Manufacturers are Behind in Industry 4.0—and for Good Reason

Nov. 9, 2018
Why, in the current technology and policy environment, an optimistic but cautious approach presently makes business sense for most.

The headlines about the pace of digitalization in recent years have been daunting. According to the experts, everyone should be on the Industry 4.0 bandwagon by now. One report predicted digital disruption would replace 40% of “incumbents” in a dozen industries by 2020. Consultants and solution providers have only ratcheted up the apprehension among executives. The warning: If you’re clinging to old ways of operating and delivering value, you’re already losing.

No one doubts that the union of physical and cyber technologies, with its promise of artificial intelligence, data analytics, and cognitive technologies, will eventually lead to the development of global systems that create dramatic efficiencies and enable business leaders to make more informed integrated decisions. But at this point, manufacturers who haven’t figured out how to apply Industry 4.0 across their companies aren’t yet falling behind, and they’re far from alone. 

I heard this first-hand in an enlightening—and, for participants, cathartic—discussion with some of the brightest operations and technology experts in the B2B space. Collaborating with Indiana University’s School of Public and Environmental Affairs, MAPI gathered experts from 18 manufacturing firms for a roundtable on what’s hamstringing industry and which policies would stimulate the expansion of AI and digitalization. At the conclusion, attendees walked away with a better understanding of why, in the current technology and policy environment, an optimistic but cautious approach presently makes business sense for most of their companies.

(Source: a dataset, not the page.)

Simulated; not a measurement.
{"formula": "ZrTiO4", "space_group": "P2/c", "property": "point defect", "of": {"defect": "Al on Zr's site"}, "method": {"name": "DD-RSH-CAM supercell at one k-point, with the atoms held where r²SCAN left them after a search in PBEsol, and corrected for its size", "program": "VASP 6.6.1, with our DFT code for the band gap and the permittivities, and pydefect 0.10.1 for the correction", "known_error": "Four deep acceptors' levels were 0.4 to 1.2 eV deeper than measured."}, "notes": ["Charges from +1 to −1 were calculated, in a supercell of 96 atoms whose images lie 10.4 Å apart. There, at one mean-value k-point, away from Γ, VASP relaxed twelve defect structures with PBEsol, and then, with r²SCAN, the best at each charge that the defect held. A relaxation stops, often at its first step in the second functional, once it is predicted to gain under 4 meV more in the first or 8 meV in the second, and that gain is counted. One that runs out of steps may have up to 50 meV left. The size correction (after Kumagai and Oba) uses a static permittivity of 20 to 43 by axis.", "VASP then ran DD-RSH-CAM on four of the defect's structures and on the perfect cell, with the atoms held. Those are the states that were stable in r²SCAN or might become so, and the hybrid hasn't tested any other charge. The valence-band top is the perfect cell's highest level, moved by r²SCAN's step from its k-point to the true top, and the gap of 5.6 eV is DD-RSH-CAM's by our DFT code. DD-RSH-CAM's share of exact exchange falls from 100% at short range to 18% at long range, which is the inverse of the crystal's electronic permittivity, and is half way between at 0.3 Å. Where a band edge is made of d levels whose shell isn't full, DD-RSH-CAM's gap can be far too wide: by 1 to 3 eV in the monoxides from MnO to NiO (Liu et al., 2020, J. Phys.: Condens. Matter 32, 015502). In our tests it is 0.7 eV too wide in TiO₂, whose shell is empty, and in LiCoO₂, whose cobalt has no moment, it is 6.5 eV where HSE06 gives 4.2.", "Each charge's spin was chosen at a k-point that splits degenerate levels, and in PBEsol unless another came close there, so a higher one may be the true one. Only the nearest neighbours are listed, so longer bonds may be left out.", "The remaining notes are on the crystal's structure and ground state.", "In a wide-gap oxide of Ti, V, Nb, Ta, Mo or W, the gap in r²SCAN is typically 0 to 15% below the measured edge of absorption, by our tests."], "caution": "Some of these results are doubtful; see the notes after them.", "values": {"host_band_gap_eV": 5.63, "stable_charges": [1, 0, -1], "transition_levels": [{"charges": "+1/0", "above_valence_band_eV": 1.19, "below_conduction_band_eV": 4.44}, {"charges": "0/-1", "above_valence_band_eV": 1.43, "below_conduction_band_eV": 4.2}]}, "structure": {"cell": {"a": 4.901, "b": 5.186, "c": 5.047, "beta": 97.34}, "sites": [["Zr", "2e", 0, 0.237, 0.25], ["Ti", "2f", 0.5, 0.6948, 0.25], ["O", "4g", 0.239, 0.0776, 0.5915], ["O", "4g", 0.2558, 0.4355, 0.9941]], "relaxed_in": "r²SCAN", "starting_structure": "a calculated one from the Alexandria database"}, "ground_state": {"method": "r²SCAN", "program": "our DFT code", "energy_above_hull_meV_per_atom": 5, "magnetic_order": "none"}, "notes_on_the_results": {"notes": ["As the Fermi level rises through the gap, the defect's charge goes from +1 to 0, then −1. (+1/0) lies 1.19 eV above the valence-band top and 4.44 eV below the conduction-band bottom. (0/−1) lies 1.43 eV above the valence-band top and 4.20 eV below the conduction-band bottom.", "Counting from the valence-band top, the study from r²SCAN's energies, in HSE06's gap of 4.7 eV, has (+1/−1) at 0.88 eV. That puts (+1/−1) 3.86 eV below HSE06's conduction-band bottom.", "At a charge of −1, it has 5 O at 1.83 to 1.97 Å, where Zr had 8 O at 2.12 to 2.36 Å (of which 3 O are now 2.58 to 3.17 Å away), and lies 0.5 Å off the site. At a charge of 0, with one unpaired electron and 64% of the atoms' spin on one O, it has 6 O at 1.88 to 2.04 Å, where Zr had 8 O at 2.12 to 2.36 Å (of which 2 O are now 3.05 to 3.11 Å away), and lies 0.4 Å off the site. At a charge of +1, with two unpaired electrons and 78% of the atoms' spin on four O, it has 6 O at 1.89 to 1.97 Å, where Zr had 8 O at 2.12 to 2.36 Å (of which 2 O are now 3.08 Å away), and lies 0.4 Å off the site.", "At a charge of +1, DD-RSH-CAM leaves a force of 1.0 eV/Å, net of any in the perfect cell, on an atom, so that state might gain up to some tenths of an eV by relaxing."]}, "run_times": {"this_property": ["Our DFT code, r²SCAN DFPT permittivity and Born charges with their ground state (12 atoms, 90 k-points, further k-points of its own for the field's response): 7 s on 16 vCPUs (AMD EPYC).", "Our DFT code, RPA@r²SCAN dielectric matrix at one q-point with its ground state (12 atoms, 4 k-points, 1,142 empty bands, 150 eV screening cutoff): 14 s on 16 vCPUs (AMD EPYC).", "Our DFT code, DD-RSH-CAM single point (12 atoms, 40 k-points): 31 s on 16 vCPUs (AMD EPYC).", "Our DFT code, DD-RSH-CAM's screened stand-in single point with band energies (12 atoms, 40 k-points, bands at 6 k-points): 56 s on 16 vCPUs (AMD EPYC).", "Our DFT code, r²SCAN single point (12 atoms, 90 k-points): 8 s on 4 vCPUs (AMD EPYC).", "Our DFT code, HSE06 single point with band energies (12 atoms, 40 k-points, bands at 6 k-points): 50 s on 16 vCPUs (AMD EPYC).", "Our DFT code, r²SCAN single point with band energies (12 atoms, 160 k-points, bands at 4 k-points): 12 s on 4 vCPUs (AMD EPYC).", "Our DFT code, r²SCAN DFPT Γ-point phonons, permittivity and Born charges with their ground state (12 atoms, 90 k-points, further k-points of its own for the field's response): 20 s on 16 vCPUs (AMD EPYC).", "pydefect, finite-size charge corrections, 28 runs: 2 to 6 s each on 4 vCPUs, summing to 1.7 min.", "Its runs, timed or not, include those on the perfect crystal, and the semilocal search for the defect's structures."]}}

Experts not working day-to-day in the industrial space—from policymakers to academics to consultants—likely don’t fully comprehend the complexity of the challenge of going digital for manufacturers. In fact, up until recently the leaders working in information technology and manufacturing operating technology operated in isolation. Each department had its own protocol, hardware, and language preferences. While this is changing, there’s still a notable difference between how manufacturers approach these areas. As an example, risk-taking with IT in consumer products is far different from risk within OT for manufacturing systems. As executives at the roundtable reflected, if a glitch appears in a computer operating system, you reboot the software or the computer. If a glitch appears in a manufacturing operating system, the entire plant can go down because in the OT environment, there are numerous dependencies. Plug and play isn’t a realistic option for industrials – in fact, in such a conservative decision-making environment, discussions on applying smart technologies throughout an operating system can take time for adequate due diligence. 

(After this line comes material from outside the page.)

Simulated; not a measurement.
{"formula": "HfTi2Pd4As4", "space_group": "Pm", "property": "orbital make-up of the electronic states", "method": {"name": "r²SCAN, with Löwdin's projections of the states", "program": "our DFT code", "known_error": "In our tests on 61 crystals, our DFT code and VASP agreed within 0.05 eV on a centre and 1 point on a share nine times in ten, but another choice of orbitals often changes a share by 10 to 60% of itself, and typically moves a centre by 0.1 eV, or by 0.3 for an early metal's d and 0.7 for a metal's p."}, "notes": ["Our DFT code projects the states on free atoms' orbitals, made orthogonal by Löwdin's method, and our own script averages over energy, so counts and shares are approximate.", "A shell's centre is the mean energy of the middle 80% of its filled states, over all its element's atoms, and its marks are the means around their 10% and 90% points. Its count includes its share of the bonds, so a formally empty shell has one too.", "Energies are from the Fermi level, and states are counted down to −12 eV, or −17 for Hf 5d, Ti 3d, As 4s and As 4p. A shell may have gaps between its marks, so its centre is a mean and needn't be a level. Weight in a distant band can pull a mark far out, and the centre too.", "Densities of states are of both spins, and are converged to about 5%, except beside narrow peaks and in dips. Those at the Fermi level are averaged over about 0.1 eV, so beside a steep edge they take in its tail.", "The rest of the states lies in shells that aren't named, such as most elements' outer s, or in no orbital, as between the atoms. Most metals' empty p shells aren't projected on, so their neighbours' counts and shares take in part of that weight.", "These states are calculated without spin–orbit coupling, which would split Hf 5d."], "structure": {"cell": {"a": 6.401, "b": 3.852, "c": 7.615, "beta": 90.65}, "sites": [["Hf", "1a", 0, 0, 0], ["Ti", "1b", 0.0861, 0.5, 0.379], ["Ti", "1b", 0.5797, 0.5, 0.5044], ["Pd", "1a", 0.3962, 0, 0.2529], ["Pd", "1a", 0.9058, 0, 0.6301], ["Pd", "1b", 0.1802, 0.5, 0.7515], ["Pd", "1b", 0.6894, 0.5, 0.1229], ["As", "1a", 0.3154, 0, 0.5697], ["As", "1a", 0.8019, 0, 0.3202], ["As", "1b", 0.2844, 0.5, 0.0701], ["As", "1b", 0.7546, 0.5, 0.8038]], "relaxed_in": "r²SCAN", "starting_structure": "a calculated one from the Open Quantum Materials Database"}, "values": {"filled_shells": {"Hf 5d": {"electrons_per_atom": 3.0, "centre_eV": -3.27, "lower_mark_eV": null, "upper_mark_eV": -0.8}, "Ti 3d": {"electrons_per_atom": 2.9, "centre_eV": -2.2, "lower_mark_eV": -6.0, "upper_mark_eV": -0.6}, "Pd 4d": {"electrons_per_atom": 9.2, "centre_eV": -3.8, "lower_mark_eV": -5.7, "upper_mark_eV": -1.8}, "As 4s": {"electrons_per_atom": 1.6, "centre_eV": -12.08, "lower_mark_eV": -12.9, "upper_mark_eV": -7.0}, "As 4p": {"electrons_per_atom": 3.8, "centre_eV": -4.19, "lower_mark_eV": -6.5, "upper_mark_eV": -1.1}}, "states_at_the_fermi_level_per_eV_per_atom": 0.14, "mean_states_per_eV_per_atom_in_ranges_from_the_fermi_level": {"−1.5 to 0 eV": 0.52, "−0.3 to 0 eV": 0.14, "0 to 0.3 eV": 0.39, "0 to 1.5 eV": 0.74}, "shares_at_the_fermi_level_percent": {"Ti 3d": 50, "As 4p": 18, "Pd 4d": 18, "Hf 5d": 9, "As 4s": 1, "the rest": 4}, "states_at_the_fermi_level_per_eV_per_atom_of_its_element": {"Hf 5d": 0.14, "Ti 3d": 0.39, "Pd 4d": 0.072, "As 4s": 0.004, "As 4p": 0.072}}, "ground_state": {"method": "r²SCAN", "program": "our DFT code", "energy_above_hull_meV_per_atom": 19, "magnetic_order": "none"}, "notes_on_the_results": {"notes": ["Part of Hf 5d lies far down, among the s bands, which pull its lower mark down to −8.5 eV, so that isn't given as a value.", "Within 1.5 eV of the Fermi level the density of states, per eV and atom and averaged over about 0.1 eV, is highest (1.04) at +1.30 eV. Within 1.5 eV of the Fermi level it is lowest (0.12) at −0.05 eV."]}, "run_times": {"this_property": ["Our DFT code, r²SCAN single point with density of states (11 atoms, 270 k-points, 1,530-point k-mesh for the density of states): 1.8 min on 16 vCPUs (AMD EPYC)."]}}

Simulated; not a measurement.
{"formula": "LaAu2Ge2", "space_group": "P4/nmm", "property": "optical response and colour of a metal", "method": {"name": "r²SCAN", "program": "dft", "known_error": "In our tests on 21 metals, its reflectance near 633 nm missed the measured one by 4 percentage points in the median, but by 19 to 28 in copper, TiN and AuAl₂, and in an earlier test by 38 in VN."}, "notes": ["The spectrum is that of independent particles, without local fields or spin–orbit coupling. The free electrons' damping isn't calculated, but taken as 0.1 eV. The transitions between bands are smeared by 0.1 eV, and their lifetimes, which would smooth peaks and dips, are left out.", "A reflectance is a flat surface's at normal incidence, and the colour is that of its mirror reflection in daylight. They and ε are means over polarisations. The film is free-standing and has that mean ε, and the sunlight is AM1.5G. The sphere is far smaller than the wavelength, and a value for a range is a mean over photon energy.", "r²SCAN puts the filled d bands of Au too high, so any transitions from them begin too low, in a true metal by some tenths of an eV. r²SCAN misplaces the f levels of La, so the transitions from or to them are unreliable.", "The lowest plasmon is taken as the first energy at which ε₁ rises through zero with an ε₂ under 2, or under 5 if that zero is sharp. The strongest peak of energy loss can lie far higher. Over 8 eV ε₁ often grazes zero, so the plasmon can be many eV wide, and another zero could have counted. Its energy hasn't been tested against measurement."], "structure": {"origin_choice": 2, "cell": {"a": 4.506, "c": 10.374}, "sites": [["La", "2c", 0.25, 0.25, 0.2488], ["Au", "2a", 0.75, 0.25, 0], ["Au", "2c", 0.25, 0.25, 0.6257], ["Ge", "2b", 0.75, 0.25, 0.5], ["Ge", "2c", 0.25, 0.25, 0.8678]], "relaxed_in": "r²SCAN", "starting_structure": "a calculated one from the Open Quantum Materials Database"}, "values": {"unscreened_plasma_energy_of_free_electrons_eV": 4.39, "least_unscreened_plasma_energy_over_polarisations_eV": 3.46, "polarisation_of_plasmon_and_onset": "across c", "lowest_plasmon_eV": 12.86, "interband_onset_eV": null, "reflectance_percent": {"450 nm": 54, "550 nm": 55, "633 nm": 54, "650 nm": 54}, "permittivity_at_633_nm": {"ε1": 1.9, "ε2": 22}, "interband_ε2": {"0.5 eV": 68, "0.75 eV": 42, "1 eV": 32, "1.25 eV": 20, "1.5 eV": 17, "2 eV": 22, "3 eV": 13, "5 eV": 7.0}, "colour_CIELAB": {"L*": 79, "a*": -1, "b*": 1, "C*": 1}, "sunlight_absorbed_by_an_opaque_piece_percent": 41, "daylight_through_a_10_nm_film_percent": 21, "width_of_hyperbolic_range_eV": 0.0, "absorption_of_a_small_sphere_in_water_um2_per_um3": {"400 to 700 nm": 15, "700 to 1350 nm": 6.4}, "mean_interband_ε2_from_800_to_2500_nm": 33}, "ground_state": {"method": "r²SCAN", "program": "dft", "energy_above_hull_meV_per_atom": 0, "magnetic_order": "none"}, "notes_on_the_results": {"notes": ["The free electrons' plasma energy is 4.39 eV (4.8 across c and 3.5 along c). The plasmon is given for light polarised across c, where the crystal conducts best. That polarisation's ε₁ first rises through zero at 1.53 eV, but with an ε₂ of 18 that is too damped to count as a plasmon. The lowest zero that is sharp, or has little loss, is the plasmon at 12.86 eV.", "Up to 8 eV, the mean ε₂ of the transitions between bands has a local peak of 22 at 2.0 eV. For light polarised across c, the ε₂ of the transitions between bands is already over 1 at 0.3 eV, the lowest energy that is looked at, so no onset is given. A clear window, in which it stays under 1 just above the plasmon, is looked for only where the plasmon lies under 5 eV.", "At 633 nm, depending on the polarisation, it reflects 55% across c and 52% along c, a contrast of 2 points by the unrounded values.", "The absorption of a small sphere of it in water has no strong, clear peak between 0.5 and 5 eV, but rises to 72 μm² per μm³ by 5 eV. The sphere's plasmon needs ε₁ near −3.5 and a small ε₂.", "From 2.08 eV to 2.50 eV, ε₁ is negative for one polarisation and positive for another, and that is the widest of several such stretches. But to count as hyperbolic it has to be larger in size than ε₂ in both, and no such range is 0.05 eV wide. Within that stretch it comes nearest at 2.20 eV, where ε is −1.9 + 22i across c and 1.5 + 18i along c.", "The remaining notes are on the crystal's structure and ground state.", "The crystal's relaxation began in space group P2_1/m with 10 atoms in the primitive cell, and ended within 0.03 Å of the higher symmetry of space group P4/nmm."]}, "run_times": {"this_property": ["r²SCAN single point with independent-particle optics (10 atoms, 294 k-points, 147-point k-mesh for the optics, 163 bands, k·p interpolation between the k-points): 43 s on 16 vCPUs (AMD EPYC)."]}}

Indeed, the priorities for IT and OT are very different when developing standards and recommendations for security. As one executive noted, the order of priorities in IT is confidentiality, integrity, and availability. In OT, it’s reversed—the order of priorities is availability, integrity, and then confidentiality.  So requirements for cybersecurity written for IT may make little sense for OT—they require different approaches. For example, the common use of patches in the IT world for security purposes isn’t feasible for OT in a manufacturing setting, given the priority of availability. While IT is often patched every week, given that there can be no slowdowns and disruptions to the production process, manufacturers often only patch OT once a decade.

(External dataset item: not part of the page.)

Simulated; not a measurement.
{"formula": "LaPt5", "space_group": "P6/mmm", "property": "relaxed structure and formation energy", "method": {"name": "r²SCAN", "program": "our DFT code", "known_error": "On alloys and other crystals with few anions or none in our tests, it missed measured formation enthalpies by 0.05 eV per atom and volumes by 1.5% on average."}, "notes": ["A learned potential took the relaxation's first steps, and DFT finished it. No distortion of lower symmetry was looked for, except any that an order of spins or orbitals brings, so the crystal may be unstable against one.", "The values with spin–orbit coupling rest on a further run, with no atom moved. All the others leave it out. In our tests on six compounds, our DFT code and VASP differed by 0.01 eV per atom on average in the coupling's effect on the formation energy.", "The hull is built from a list of measured and predicted phases of these elements, in the same method. Most of those were relaxed by a learned potential and then loosely by DFT, which in a few left the potential's cell as it was.", "In our tests the cohesive energies of 22 transition metals missed by 0.4 eV per atom on average, and a compound carries its elements' errors in proportion.", "The states at the Fermi level are averaged over about 0.1 eV.", "A label such as Pt1 counts that element's sites, in the structure's order.", "The formation energy is relative to double hcp La and fcc Pt.", "Our list of phases has no other structure of this formula, so none was compared."], "values": {"formation_energy_eV_per_atom": -0.83, "energy_above_hull_meV_per_atom": 0, "cohesive_energy_eV_per_atom": 6.22, "band_gap_eV": 0.0, "states_at_fermi_level_per_eV_per_atom": 0.65, "unenhanced_sommerfeld_coefficient_mJ_per_K2_per_mol_of_atoms": 1.54, "density_g_per_cm3": 16.52, "volume_Å3_per_atom": 18.67, "magnetic_order": "none", "formation_energy_with_spin_orbit_eV_per_atom": -0.802, "band_gap_with_spin_orbit_eV": 0.0, "states_at_fermi_level_with_spin_orbit_per_eV_per_atom": 0.68, "dimensions_of_bonding": 3, "is_polar": false, "nearest_neighbours_Å": {"Pt–Pt": 2.7, "La–Pt": 3.13}, "neighbours": {"La": "18 Pt (6 at 3.13 and 12 at 3.49 Å)", "Pt1": "9 Pt (6 at 2.70 and 3 at 3.13 Å) and 3 La at 3.13 Å", "Pt2": "8 Pt (4 at 2.70 and 4 at 2.71 Å) and 4 La at 3.49 Å [icosahedron]"}, "lowest_mixture_of_other_formulas": [{"formula": "La2Pt7", "space_group": "R-3m", "share_of_atoms": 0.75, "formation_energy_eV_per_atom": -0.962, "structure_is_by_analogy": true}, {"formula": "Pt", "share_of_atoms": 0.25}], "energy_above_that_mixture_meV_per_atom": -109}, "measured": ["Measured at an unlisted temperature: a = 5.393 Å and c = 4.388 Å (Weisman et al., Physical Review B 11, 82, 1975; COD 1523073). The relaxed volume is 1.4% larger.", "Measured: Sommerfeld coefficient 2.33 mJ/(K²·mol of atoms) (CaCu5 type, polycrystal, low-temperature calorimetry).", "Measured: band gap 0 eV (CaCu5 type, a metal, no gap).", "Measured: volume 18.42 Å³/atom (diffraction)."], "structure": {"cell": {"a": 5.419, "c": 4.405}, "sites": [["La", "1a", 0, 0, 0], ["Pt", "2c", "1/3", "2/3", 0], ["Pt", "3g", 0.5, 0, 0.5]], "relaxed_in": "r²SCAN", "before_relaxation": {"source": "a measured one from the Crystallography Open Database", "space_group": "P6/mmm", "cell": {"a": 5.393, "c": 4.388}, "sites": [["La", "1a", 0, 0, 0], ["Pt", "2c", "1/3", "2/3", 0], ["Pt", "3g", 0.5, 0, 0.5]]}}, "notes_on_the_results": {"notes": ["The relaxed crystal is itself among the listed phases, one from the Materials Project, and the Materials Project or the COD lists a sample in its space group.", "No lower state came from starting with parallel spins."]}, "run_times": {"relaxation_and_ground_state": ["Our DFT code, r²SCAN single point, 5 runs (6 atoms): from 7 s (392 k-points, light settings) to 18 s (392 k-points, spin-polarised, light settings) on 4 vCPUs, summing to 58 s.", "Our DFT code, r²SCAN relaxation (6 atoms, 441 k-points, 4 steps): 28 s on 4 vCPUs (Intel Xeon).", "Our DFT code, r²SCAN single point with band energies (6 atoms, 576 k-points, bands at 166 k-points): 21 s on 4 vCPUs (Intel Xeon).", "Our DFT code, r²SCAN single point with density of states (6 atoms, 189 k-points, 1,512-point k-mesh for the density of states): 13 s on 4 vCPUs (Intel Xeon).", "Our DFT code, r²SCAN+SOC single point with density of states (6 atoms, 189 k-points, 1,512-point k-mesh for the density of states): 34 s on 16 vCPUs (AMD EPYC).", "Together these used 17 vCPU-minutes."]}}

Given these complexities, decisions regarding digital solutions are hampered even more by the multitude of relatively new firms offering a wide array of technology solutions, each touting their own as the platform that manufacturers need for the convergence of IT and OT. As one executive from a global business stated, “Technology is changing so fast, when a salesman from a 30-person IOT company tries to sell a $5 billion global company a specific tech solution, there’s going to be some hesitation. I don’t even know if that company will be around in two years.”

Bottom line: The caution among manufacturers in going digital isn’t about a lack of internal strategic alignment and short-term focus. The world of manufacturing is complex. There are countless pieces to this puzzle, and the technology piece is likely not the hardest to solve. While manufacturing companies can differ dramatically in size, processes, and customers, they all share certain characteristics, such as increasingly complex supply chains, using production assets for decades before replacement, and the very real need to avoid production downtime at all costs. These similarities and differences help explain the major challenges faced by manufacturers wishing to create and invest in smart factories.